Monday, 8 November 2010

Killing Time

I'm not quite sure if I was killing time, wasting time, filling time, making time for, passing the time or keeping time but in the spare couple of hours before I had to be at a party in central London on Saturday evening I spent time watching Christian Marclay's video installation at White Cube: Mason's Yard - The Clock.

It's amazing - completely absorbing in a strangely mesmerising way. Created like a sort of video patchwork quilt made using edited cuts from mainstream classic films where clock faces appear, or during which times are mentioned, each sliver from the various films are sewn together to create a 24hour film which exactly follows the time kept by the viewers as they watch it. You're watching at 10am, it's 10am in the film, then 10.01 - each minute is marked by references to the time in various films.

During the early evening when I was there, (4.30 to 6pm) there were lots of catching of trains, clocking out of work, countdowns to explosions, fleeting meetings before hurried departures, eyes watching the clock and willing it to hurry up, appointments made and missed, tea time dates, children eating their supper, people heading out for the evening, radio broadcasts... i'd imagine at different times you'd have people doing very different things - in the morning they'd be waking up, at the dead of night there'd be zombies trudging about or people tossing and turning in bed.

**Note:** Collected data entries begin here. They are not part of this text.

{"compound": "amorphous HfO2 with 6.7 F per nm²", "system": "reaction Hf(NMe2)3* + F* + Ga(NMe2)3(g) → Hf(NMe2)4* + GaF(NMe2)2(g) at a top Hf atom (originally bonded to 5 F and 1 O), 1.19 nm² cell", "method": "RPBE//r2SCAN+rVV10", "remark": "not checked against measurements; a state may be metastable; one patch of a glass that a learned potential made; the surface is metastable, as it has a lower form", "reaction energy of the ligand's uptake [eV]": 1.18}
{"compound": "clean (110) surface of RuAl", "system": "surface Ru atom (bonded to H, 6 Al and 4 Ru, and to C and In of the adsorbate; 0.2 Å above the adsorbate-free surface's top heavy atom; one of 2 alike) beside intact adsorbed InMe3, surface coverage 1.00 nm⁻²", "method": "r2SCAN on r2SCAN+rVV10 geometries", "remark": "at best metastable, as a reacted form is lower", "Bader atomic charge q(Ru) in the electronic ground state [e]": -1.44, "Bader charge on core-ionised Ru, counting the hole's positive charge [e]": -1.30}
{"compound": "HfCp2Me2 adsorbed on Si(100)-(2×1), with one Cl on each dimer atom", "system": "coverage 0.85 per nm², intact", "method": "ωB97M-V//r2SCAN+rVV10", "remark": "not checked against measurements; at best metastable, as a reacted form is lower in r2SCAN+rVV10", "adsorption energy (negative if bound) [eV]": -0.60}
{"compound": "GaN", "system": "S_N center, q = +1", "method": "HSE06 (partly with r2SCAN force constants) + T-matrix", "remark": "not checked against measurements; the defect's scattering is probably a little low; a weak resonance can come from the cell's size", "phonon-scattering resonance frequency f_res [THz]": 3.9}
{"compound": "aqueous conversion of [Ga(C6H5O2)(H2O)4]²⁺ (octahedral, singlet, ligand bound by 1 phenolic O and 1 phenolic OH, protonated at coordinated phenolic O) to [Ga(C6H5O2)(H2O)5]²⁺ (octahedral, singlet, ligand bound by 1 phenolic O, protonated at phenolic O)", "system": "balanced by liquid water; ligand, in any protonation state: catecholate", "method": "PBE0-D3(BJ)/SMD//B3LYP-D4 with no outer waters", "remark": "not checked against measurements", "standard free energy change ΔG° at 25 °C [kJ mol⁻¹]": 3.8}
{"compound": "low-density amorphous InGaZnO4 (5.53 g/cm³)", "system": "H atom (of a hydroxyl; nearest O at 0.968 and 2.38 Å; its O has Ga at 1.95 Å (which has 4 O), Zn at 2.07 Å (5 O), Zn at 2.36 Å (5 O)) at interstitial H (charge +1; as a hydroxyl; nearest metals Ga at 2.3 Å, Zn at 2.6 Å, Zn at 2.9 Å, Zn at 3.6 Å and Zn at 3.6 Å)", "method": "HSE06 on r2SCAN geometries", "remark": "such values missed their lab check, which had only other elements; a learned potential made the glass; includes a lasting rearrangement of the glass", "²H C_Q [MHz]": 0.299, "quadrupole asymmetry parameter η": 0.03}
{"compound": "β-Si3N4(0001) with surface group densities of 6.0 nm⁻² for OH and 6.0 nm⁻² for NH", "system": "etch step (*N)2(*NH)Si(OH) + HF(g) → (*N)2SiF(OH)···*NH2 (HF adding across the Si-N back bond (to *NH)), simulation box with 1.50 nm² in-plane area", "method": "HSE06-D3(BJ)//r2SCAN+rVV10 with a CCSD(T) cluster correction", "remark": "not checked against measurements; the surface is metastable, as it has a lower form", "adsorption energy E_ads before reaction (negative = exothermic) [eV]": -0.46, "energy of reaction (infinitely separated reactants to product) [eV]": 0.52}
{"compound": "atomic O adsorbed on bare anatase TiO2(001)", "system": "coverage of 0.78 nm⁻²", "method": "r2SCAN+rVV10", "remark": "the real surface's reconstruction is left out; a bond of the surface opens", "shortest O-Ti bond length between adsorbate and surface [Å]": 1.82, "shortest interfacial O–O bond (adsorbate–surface) [Å]": 1.38}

It's a weird experience because there's no continual narrative thread; an episode from Psycho is followed by one from Pride and Prejudice. There's screaming, there's bombs, there's a civilised tea. Yet it works, becuase you're drawn into a world consumed by time, just as you are consumed by it in your own time because you're watching the minutes pass so very consciously. every minute us searingly significant. and that's the story, taking you into time, into every minute, in multiple directions and making you think about each second and rolling its significance around in your head just in the time it takes the scene, visual flash or comment to play out, because you can't possibly take everything on board.

Overwhelming, exhilarating, thrilling, confusing, fascinating, funny, weird and thought-provoking.